Selected extract START
Safeheron Releases World’s First C++ Based MPC Protocol Library
04/25/2023
Last updated
04/25/2023
Last updated
As a transparent and open source digital asset self-custody platform, Safeheron is committed to contributing to the crypto world by providing a secure, transparent, and verifiable self-custody infrastructure.
In line with this principle, Safeheron has prioritized cryptographic research and has made various critical algorithms have been made publicly available.
Today, Safeheron has taken another step forward by releasing three widely adopted MPC-ECDSA protocols, GG18, GG20, and MPC-CMP, used by leading wallet custody technology providers, and has also expanded the cryptographic primitive library.
This open-source effort fills two market gaps:
This is the world's first open-source MPC threshold protocol library in C++ programming language, facilitating low-cost porting to multiple platforms.
This is the world's first MPC threshold protocol library independently designed and open-sourced by an Asian security technology team, which helps better service Asian enterprises and developers in security research and enhances the advantage of Asia-based technology in the global digital asset market.
In a proactive effort to promote the building of an open-source ecosystem within the industry, Safeheron has invited SlowMist, the Amber Group security team, and the PlatON research team to participate in verifying the correctness and safety of open-source codes, advancing the development of open-source libraries and communities. And, Safeheron would like to express our sincere gratitude to them hereof.
Secure Multi-Party Computation (SMPC/MPC) enables multiple participants to collaboratively compute a pre-agreed function without the need for a trusted third party. This concept originated from Professor Andrew Yao's millionaire problem and its solution using cryptography in 1982, and has since evolved into an important branch of modern cryptography.
Deeply engaged in MPC research, Safeheron Lab has co-established a joint laboratory with Turing AI Institute founded by Andrew Yao (MPC introducer), proactively participating in the research on the integration of trusted computing and blockchain technology. Safeheron Lab has open-sourced several MPC research projects.
Selected extract END
#### [Requirement 1]
List the three MPC-ECDSA protocols that the text about Safeheron's MPC protocol library says were released.
#### [Requirement 2]
According to the text about Safeheron's MPC protocol library, in which programming language is the library written?
Listed records START
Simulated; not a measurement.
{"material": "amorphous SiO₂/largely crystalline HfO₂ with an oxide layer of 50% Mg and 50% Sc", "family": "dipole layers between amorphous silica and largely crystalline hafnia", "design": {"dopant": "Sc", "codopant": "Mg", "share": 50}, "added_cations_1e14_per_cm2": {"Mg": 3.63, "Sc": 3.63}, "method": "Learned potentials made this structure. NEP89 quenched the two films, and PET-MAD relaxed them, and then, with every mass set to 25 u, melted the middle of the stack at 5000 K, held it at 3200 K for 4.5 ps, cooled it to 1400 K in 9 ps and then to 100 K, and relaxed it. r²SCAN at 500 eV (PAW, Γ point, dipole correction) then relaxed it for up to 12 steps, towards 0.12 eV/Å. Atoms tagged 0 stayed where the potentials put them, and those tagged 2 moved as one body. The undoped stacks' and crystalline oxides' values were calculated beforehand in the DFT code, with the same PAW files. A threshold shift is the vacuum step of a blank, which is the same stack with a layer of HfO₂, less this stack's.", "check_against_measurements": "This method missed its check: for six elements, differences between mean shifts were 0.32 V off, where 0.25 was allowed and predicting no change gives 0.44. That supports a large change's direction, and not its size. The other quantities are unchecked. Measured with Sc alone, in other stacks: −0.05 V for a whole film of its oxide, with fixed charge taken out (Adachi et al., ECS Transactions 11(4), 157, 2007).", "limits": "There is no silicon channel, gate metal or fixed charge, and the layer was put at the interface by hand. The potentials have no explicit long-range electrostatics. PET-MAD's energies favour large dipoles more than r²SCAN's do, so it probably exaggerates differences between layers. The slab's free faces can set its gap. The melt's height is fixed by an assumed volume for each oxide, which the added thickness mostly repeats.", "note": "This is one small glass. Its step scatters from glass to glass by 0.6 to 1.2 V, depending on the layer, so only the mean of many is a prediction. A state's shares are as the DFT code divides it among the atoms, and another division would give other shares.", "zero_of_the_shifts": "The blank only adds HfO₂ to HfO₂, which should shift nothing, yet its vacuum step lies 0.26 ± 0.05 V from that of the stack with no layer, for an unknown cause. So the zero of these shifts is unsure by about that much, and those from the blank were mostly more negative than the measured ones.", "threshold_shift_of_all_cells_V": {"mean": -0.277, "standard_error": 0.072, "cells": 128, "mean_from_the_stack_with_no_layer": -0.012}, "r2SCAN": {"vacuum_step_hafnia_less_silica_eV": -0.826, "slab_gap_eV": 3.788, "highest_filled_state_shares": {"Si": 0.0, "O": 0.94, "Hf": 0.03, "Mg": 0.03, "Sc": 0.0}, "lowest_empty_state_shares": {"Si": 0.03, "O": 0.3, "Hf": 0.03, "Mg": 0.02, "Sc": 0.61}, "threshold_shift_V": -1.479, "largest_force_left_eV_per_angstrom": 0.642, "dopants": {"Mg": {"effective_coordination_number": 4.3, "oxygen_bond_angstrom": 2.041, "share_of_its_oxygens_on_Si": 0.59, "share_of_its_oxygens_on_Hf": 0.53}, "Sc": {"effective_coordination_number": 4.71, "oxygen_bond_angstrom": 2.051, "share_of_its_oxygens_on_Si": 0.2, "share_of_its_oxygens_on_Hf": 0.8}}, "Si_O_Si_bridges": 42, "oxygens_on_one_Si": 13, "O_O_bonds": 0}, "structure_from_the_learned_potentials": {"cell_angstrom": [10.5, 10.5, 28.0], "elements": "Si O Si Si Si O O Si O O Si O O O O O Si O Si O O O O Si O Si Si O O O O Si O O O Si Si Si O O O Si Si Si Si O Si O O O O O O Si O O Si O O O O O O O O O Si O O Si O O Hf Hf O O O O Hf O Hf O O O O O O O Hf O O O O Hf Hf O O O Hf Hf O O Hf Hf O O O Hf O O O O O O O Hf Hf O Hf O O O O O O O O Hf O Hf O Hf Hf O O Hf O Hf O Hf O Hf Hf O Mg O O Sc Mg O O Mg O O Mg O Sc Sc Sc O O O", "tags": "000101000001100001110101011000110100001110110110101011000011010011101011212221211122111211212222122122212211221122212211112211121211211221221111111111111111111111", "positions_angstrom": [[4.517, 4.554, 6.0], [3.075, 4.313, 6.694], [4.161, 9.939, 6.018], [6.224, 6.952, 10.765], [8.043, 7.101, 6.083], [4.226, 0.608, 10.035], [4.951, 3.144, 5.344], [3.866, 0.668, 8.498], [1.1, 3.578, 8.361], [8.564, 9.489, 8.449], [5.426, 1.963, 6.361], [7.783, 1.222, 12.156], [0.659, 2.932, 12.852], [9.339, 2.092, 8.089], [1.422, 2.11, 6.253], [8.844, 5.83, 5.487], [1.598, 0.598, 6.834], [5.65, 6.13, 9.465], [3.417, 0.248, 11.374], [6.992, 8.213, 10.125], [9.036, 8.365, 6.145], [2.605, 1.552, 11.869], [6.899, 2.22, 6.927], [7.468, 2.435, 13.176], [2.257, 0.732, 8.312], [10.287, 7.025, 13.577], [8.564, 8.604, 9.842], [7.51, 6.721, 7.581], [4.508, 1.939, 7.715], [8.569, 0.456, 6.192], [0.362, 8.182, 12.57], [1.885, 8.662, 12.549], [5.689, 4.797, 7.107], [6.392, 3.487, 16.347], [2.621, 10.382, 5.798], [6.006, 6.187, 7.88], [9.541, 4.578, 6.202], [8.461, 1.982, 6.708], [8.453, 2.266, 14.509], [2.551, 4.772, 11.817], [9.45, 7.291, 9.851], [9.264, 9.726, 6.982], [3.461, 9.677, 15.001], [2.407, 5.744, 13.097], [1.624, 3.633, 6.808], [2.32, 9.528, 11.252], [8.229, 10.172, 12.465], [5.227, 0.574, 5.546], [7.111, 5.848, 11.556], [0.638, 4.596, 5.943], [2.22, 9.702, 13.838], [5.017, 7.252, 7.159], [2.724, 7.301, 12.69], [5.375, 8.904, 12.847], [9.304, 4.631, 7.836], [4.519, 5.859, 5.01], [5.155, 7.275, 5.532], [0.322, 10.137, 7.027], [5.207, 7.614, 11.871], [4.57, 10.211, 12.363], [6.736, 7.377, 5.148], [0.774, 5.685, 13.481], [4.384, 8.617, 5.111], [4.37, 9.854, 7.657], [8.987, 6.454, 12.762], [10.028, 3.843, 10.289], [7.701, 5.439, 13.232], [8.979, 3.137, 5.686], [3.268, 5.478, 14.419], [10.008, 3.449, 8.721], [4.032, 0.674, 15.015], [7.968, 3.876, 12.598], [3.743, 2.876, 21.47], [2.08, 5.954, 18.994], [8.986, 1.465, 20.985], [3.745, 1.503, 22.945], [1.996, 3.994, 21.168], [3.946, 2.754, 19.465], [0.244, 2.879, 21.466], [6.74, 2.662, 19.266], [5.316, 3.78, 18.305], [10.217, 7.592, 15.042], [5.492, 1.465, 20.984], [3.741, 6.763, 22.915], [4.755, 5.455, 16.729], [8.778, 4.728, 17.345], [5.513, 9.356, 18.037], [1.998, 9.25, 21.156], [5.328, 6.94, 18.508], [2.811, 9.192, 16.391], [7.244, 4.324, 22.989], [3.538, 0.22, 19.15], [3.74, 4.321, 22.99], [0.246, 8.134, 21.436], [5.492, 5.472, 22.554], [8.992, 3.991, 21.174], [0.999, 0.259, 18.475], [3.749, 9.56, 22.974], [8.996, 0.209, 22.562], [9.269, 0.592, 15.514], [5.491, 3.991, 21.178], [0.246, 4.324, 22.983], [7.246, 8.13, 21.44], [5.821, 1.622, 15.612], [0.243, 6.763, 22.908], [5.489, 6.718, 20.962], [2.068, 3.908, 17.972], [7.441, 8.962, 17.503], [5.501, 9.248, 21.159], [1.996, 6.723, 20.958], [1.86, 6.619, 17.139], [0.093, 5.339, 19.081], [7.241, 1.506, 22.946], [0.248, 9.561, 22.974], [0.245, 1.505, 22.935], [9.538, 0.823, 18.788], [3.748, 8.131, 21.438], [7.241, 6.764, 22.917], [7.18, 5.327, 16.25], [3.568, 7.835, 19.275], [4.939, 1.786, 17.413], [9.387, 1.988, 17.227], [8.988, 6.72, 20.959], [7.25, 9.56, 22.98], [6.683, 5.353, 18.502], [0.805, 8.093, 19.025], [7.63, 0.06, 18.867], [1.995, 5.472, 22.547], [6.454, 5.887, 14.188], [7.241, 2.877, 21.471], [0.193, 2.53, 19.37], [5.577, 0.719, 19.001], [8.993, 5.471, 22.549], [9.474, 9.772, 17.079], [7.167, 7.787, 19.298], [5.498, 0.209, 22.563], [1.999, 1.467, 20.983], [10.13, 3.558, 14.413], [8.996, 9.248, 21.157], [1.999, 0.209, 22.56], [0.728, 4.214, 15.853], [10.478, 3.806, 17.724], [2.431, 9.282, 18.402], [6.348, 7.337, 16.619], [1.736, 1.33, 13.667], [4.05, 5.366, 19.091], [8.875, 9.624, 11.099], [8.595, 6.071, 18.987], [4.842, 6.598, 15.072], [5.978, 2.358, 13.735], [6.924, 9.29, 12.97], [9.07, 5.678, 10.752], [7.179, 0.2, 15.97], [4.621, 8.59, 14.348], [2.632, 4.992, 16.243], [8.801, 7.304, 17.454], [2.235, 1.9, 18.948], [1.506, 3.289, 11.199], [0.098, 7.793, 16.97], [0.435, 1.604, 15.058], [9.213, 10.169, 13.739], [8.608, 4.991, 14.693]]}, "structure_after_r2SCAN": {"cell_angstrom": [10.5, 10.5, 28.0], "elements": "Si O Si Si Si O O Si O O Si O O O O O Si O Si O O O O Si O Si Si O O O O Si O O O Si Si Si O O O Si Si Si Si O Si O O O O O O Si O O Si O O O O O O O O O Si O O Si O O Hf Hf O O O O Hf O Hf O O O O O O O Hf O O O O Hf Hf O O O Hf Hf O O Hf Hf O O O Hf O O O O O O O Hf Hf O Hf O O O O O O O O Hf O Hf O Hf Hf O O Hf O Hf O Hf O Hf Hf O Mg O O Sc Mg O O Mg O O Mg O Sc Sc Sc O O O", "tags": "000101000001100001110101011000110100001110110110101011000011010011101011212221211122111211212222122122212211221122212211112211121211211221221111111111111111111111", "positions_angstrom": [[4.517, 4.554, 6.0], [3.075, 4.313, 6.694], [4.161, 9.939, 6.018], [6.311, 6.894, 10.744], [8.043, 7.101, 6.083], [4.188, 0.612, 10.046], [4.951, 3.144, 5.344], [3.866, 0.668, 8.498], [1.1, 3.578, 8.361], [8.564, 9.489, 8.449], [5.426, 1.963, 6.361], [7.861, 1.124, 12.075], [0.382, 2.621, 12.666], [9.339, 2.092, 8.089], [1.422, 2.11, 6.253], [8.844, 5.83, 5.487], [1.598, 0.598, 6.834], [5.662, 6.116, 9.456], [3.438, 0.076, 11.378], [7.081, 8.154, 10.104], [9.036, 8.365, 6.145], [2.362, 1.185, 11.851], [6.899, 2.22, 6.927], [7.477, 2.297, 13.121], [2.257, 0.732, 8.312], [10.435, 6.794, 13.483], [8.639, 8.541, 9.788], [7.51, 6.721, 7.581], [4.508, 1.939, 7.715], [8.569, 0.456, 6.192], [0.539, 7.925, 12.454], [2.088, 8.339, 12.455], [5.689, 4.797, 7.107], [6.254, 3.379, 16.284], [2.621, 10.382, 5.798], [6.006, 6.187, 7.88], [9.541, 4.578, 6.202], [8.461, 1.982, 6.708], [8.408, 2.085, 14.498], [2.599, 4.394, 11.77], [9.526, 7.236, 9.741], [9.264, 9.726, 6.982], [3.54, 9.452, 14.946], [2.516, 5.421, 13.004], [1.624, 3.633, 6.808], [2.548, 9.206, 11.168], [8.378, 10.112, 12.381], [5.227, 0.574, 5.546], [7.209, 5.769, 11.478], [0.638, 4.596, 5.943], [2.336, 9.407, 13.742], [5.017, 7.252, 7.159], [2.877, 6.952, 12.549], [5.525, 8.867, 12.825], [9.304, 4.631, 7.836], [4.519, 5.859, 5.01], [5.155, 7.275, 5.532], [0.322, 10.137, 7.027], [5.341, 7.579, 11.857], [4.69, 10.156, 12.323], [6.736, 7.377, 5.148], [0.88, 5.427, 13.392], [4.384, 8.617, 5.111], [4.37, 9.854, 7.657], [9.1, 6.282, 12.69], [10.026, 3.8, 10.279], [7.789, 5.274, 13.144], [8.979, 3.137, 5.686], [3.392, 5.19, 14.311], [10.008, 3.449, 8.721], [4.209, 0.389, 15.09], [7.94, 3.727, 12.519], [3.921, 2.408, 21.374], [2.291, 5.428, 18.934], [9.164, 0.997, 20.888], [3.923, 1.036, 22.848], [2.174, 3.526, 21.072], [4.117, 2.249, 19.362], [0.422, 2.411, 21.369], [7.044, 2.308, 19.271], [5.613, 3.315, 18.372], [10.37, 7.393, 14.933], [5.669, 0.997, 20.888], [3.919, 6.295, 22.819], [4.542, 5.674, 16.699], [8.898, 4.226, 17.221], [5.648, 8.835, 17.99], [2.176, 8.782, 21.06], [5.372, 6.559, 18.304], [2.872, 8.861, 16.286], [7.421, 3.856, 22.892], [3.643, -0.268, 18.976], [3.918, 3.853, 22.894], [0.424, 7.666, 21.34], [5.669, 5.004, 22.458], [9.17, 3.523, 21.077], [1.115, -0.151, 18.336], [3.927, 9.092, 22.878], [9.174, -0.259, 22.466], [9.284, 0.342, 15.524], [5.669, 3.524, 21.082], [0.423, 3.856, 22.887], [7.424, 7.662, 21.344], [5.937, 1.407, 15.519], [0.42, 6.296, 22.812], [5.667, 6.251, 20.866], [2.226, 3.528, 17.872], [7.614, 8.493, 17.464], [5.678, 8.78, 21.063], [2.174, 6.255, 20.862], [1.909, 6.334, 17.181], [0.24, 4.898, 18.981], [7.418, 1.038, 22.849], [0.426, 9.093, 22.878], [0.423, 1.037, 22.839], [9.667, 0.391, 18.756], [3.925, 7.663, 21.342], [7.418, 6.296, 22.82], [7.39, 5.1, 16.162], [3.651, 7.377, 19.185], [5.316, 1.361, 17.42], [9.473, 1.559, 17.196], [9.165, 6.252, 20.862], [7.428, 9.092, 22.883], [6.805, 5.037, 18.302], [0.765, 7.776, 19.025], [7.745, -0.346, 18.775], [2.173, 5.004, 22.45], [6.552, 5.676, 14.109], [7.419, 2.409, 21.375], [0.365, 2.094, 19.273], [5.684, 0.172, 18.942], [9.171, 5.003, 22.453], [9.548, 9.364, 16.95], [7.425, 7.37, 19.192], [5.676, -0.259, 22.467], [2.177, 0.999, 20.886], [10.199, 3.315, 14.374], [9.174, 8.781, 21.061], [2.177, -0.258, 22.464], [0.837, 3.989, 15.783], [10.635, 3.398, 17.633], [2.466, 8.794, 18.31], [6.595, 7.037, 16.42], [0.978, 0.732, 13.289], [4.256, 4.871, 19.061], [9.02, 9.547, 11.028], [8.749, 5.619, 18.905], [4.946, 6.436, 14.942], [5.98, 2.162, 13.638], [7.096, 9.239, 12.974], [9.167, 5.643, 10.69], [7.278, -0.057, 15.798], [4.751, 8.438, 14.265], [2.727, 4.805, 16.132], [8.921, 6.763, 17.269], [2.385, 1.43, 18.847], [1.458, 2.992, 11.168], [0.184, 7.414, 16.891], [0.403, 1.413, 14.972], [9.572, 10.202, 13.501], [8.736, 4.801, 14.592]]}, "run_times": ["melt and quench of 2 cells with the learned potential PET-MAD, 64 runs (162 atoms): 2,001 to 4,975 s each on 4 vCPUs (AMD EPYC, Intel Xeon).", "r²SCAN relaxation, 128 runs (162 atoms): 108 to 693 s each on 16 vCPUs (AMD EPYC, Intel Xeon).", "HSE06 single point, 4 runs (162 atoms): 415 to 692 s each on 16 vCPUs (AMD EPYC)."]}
Listed records END
Listed records START
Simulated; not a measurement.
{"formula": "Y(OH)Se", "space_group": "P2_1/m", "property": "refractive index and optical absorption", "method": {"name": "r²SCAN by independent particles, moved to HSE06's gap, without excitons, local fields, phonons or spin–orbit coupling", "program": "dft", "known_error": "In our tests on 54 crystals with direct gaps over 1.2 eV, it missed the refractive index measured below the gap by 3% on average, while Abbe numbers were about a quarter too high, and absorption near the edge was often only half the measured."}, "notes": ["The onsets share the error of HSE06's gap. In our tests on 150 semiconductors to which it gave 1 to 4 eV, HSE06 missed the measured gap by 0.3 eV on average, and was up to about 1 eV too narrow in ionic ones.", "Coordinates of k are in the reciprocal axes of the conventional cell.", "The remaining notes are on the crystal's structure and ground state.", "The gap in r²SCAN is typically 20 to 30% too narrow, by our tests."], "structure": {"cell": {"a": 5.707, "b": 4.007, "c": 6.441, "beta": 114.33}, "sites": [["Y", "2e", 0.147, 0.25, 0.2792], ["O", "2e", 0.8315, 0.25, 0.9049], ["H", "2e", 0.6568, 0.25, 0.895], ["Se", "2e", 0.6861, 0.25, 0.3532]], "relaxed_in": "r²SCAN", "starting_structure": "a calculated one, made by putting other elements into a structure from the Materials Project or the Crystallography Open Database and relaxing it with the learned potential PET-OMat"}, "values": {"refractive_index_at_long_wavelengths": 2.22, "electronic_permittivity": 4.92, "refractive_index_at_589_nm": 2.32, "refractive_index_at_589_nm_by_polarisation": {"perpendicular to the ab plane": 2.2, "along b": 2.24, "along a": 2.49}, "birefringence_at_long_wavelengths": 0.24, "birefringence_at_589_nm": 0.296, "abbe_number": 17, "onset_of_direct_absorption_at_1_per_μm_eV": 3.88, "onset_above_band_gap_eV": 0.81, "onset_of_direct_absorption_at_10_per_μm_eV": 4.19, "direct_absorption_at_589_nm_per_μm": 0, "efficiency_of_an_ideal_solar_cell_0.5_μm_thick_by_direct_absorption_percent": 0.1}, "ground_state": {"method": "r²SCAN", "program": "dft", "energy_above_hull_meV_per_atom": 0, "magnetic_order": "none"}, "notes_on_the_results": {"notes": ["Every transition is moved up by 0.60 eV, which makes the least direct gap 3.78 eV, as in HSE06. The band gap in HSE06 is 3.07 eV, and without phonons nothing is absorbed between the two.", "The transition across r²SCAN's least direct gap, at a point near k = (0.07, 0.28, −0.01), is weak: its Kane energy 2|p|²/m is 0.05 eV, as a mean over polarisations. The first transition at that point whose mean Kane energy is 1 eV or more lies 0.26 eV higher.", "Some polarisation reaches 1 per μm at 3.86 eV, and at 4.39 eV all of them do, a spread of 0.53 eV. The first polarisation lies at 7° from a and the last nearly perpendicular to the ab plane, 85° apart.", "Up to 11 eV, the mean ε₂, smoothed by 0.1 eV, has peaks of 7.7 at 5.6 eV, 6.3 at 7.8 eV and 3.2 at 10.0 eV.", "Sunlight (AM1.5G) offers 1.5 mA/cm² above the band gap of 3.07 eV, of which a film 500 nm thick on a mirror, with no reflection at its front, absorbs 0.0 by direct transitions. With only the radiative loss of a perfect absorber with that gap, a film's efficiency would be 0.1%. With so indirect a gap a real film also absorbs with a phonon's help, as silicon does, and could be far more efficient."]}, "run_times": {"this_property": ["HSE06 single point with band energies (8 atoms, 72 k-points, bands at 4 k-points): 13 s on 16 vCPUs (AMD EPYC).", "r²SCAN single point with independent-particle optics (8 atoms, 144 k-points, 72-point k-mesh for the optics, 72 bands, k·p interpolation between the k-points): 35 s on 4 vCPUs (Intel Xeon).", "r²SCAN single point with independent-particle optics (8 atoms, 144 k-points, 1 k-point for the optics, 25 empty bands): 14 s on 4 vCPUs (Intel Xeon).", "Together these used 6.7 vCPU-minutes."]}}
Listed records END
#### [Response box 1]
GG18, GG20, and MPC-CMP

#### [Response box 2]
C++